About this task -> In the records below, find the line that contains "0.0931 0.5595 0.9007" and the line that contains "At 0 K, MACE-MPA-0". Set down exactly those lines and every line between them, and nothing more.

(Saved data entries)
.....

Monoclinic MnVO4 from first principles

The starting structure is that of VO2 (P2_1/c), with half of the V replaced by Mn in one ordered arrangement.

PBE: plane-wave DFT (VASP), gave the structure
MACE-MPA-0: machine-learned potential, relaxed for itself

Computing times, on virtual CPUs of a shared server
Method | k-points | One run
PBE (VASP) | 7×7×7 | 4.5 min on 6 CPUs
MACE-MPA-0 | n/a | under 1 s on 1 CPU
One run is the wall time to compute the 12-atom cell from scratch, at fixed geometry with those k-points, plus any analysis of its bands, orbitals and charges, which differs between methods.

The density of states is a broadened average over interpolated bands, and can be 20% or more from the value at the Fermi level itself. PBE often misses the gap of magnetic compounds like this one. The formation energy's elemental references include antiferromagnetic fcc Mn. Bulk MnVO4 was computed with parallel spins. At its relaxed geometry under PBE, one antiparallel start ends within 15 meV per magnetic atom, so the true order is left open.

The crystal is monoclinic (P21/c). Its primitive cell in POSCAR format:
MnVO4
1.0
5.358 0 -0.1486
0 4.539 0
-2.1462 0 4.9506
O V Mn
8 2 2
Direct
0.0931 0.4405 0.4007
0.9012 0.9451 0.0975
0.9012 0.0549 0.5975
0.0931 0.5595 0.9007
0.4069 0.9405 0.5993
0.5988 0.4451 0.9025
0.5988 0.5549 0.4025
0.4069 0.0595 0.0993
0.75 0.75 0.75
0.75 0.25 0.25
0.25 0.25 0.75
0.25 0.75 0.25

At 0 K, MACE-MPA-0 finds it unstable, with imaginary vibration at the zone centre (down to 189i cm⁻¹).

Property | PBE | MACE-MPA-0
Formation energy (eV/atom) | −2.043 | n/a
Spin moment per atom (μB) | 0.67 | n/a
Volume per atom (Å³) | 9.91 | 10.70
Bulk modulus (GPa) | n/a | 140
Density of states within 0.4 eV of E_F (states/eV per atom) | 0.36 | n/a

It has no band gap in PBE, and the states at the Fermi level are mainly V d and Mn d.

.....

Result for this task ->
0.0931 0.5595 0.9007
0.4069 0.9405 0.5993
0.5988 0.4451 0.9025
0.5988 0.5549 0.4025
0.4069 0.0595 0.0993
0.75 0.75 0.75
0.75 0.25 0.25
0.25 0.25 0.75
0.25 0.75 0.25

At 0 K, MACE-MPA-0 finds it unstable, with imaginary vibration at the zone centre (down to 189i cm⁻¹).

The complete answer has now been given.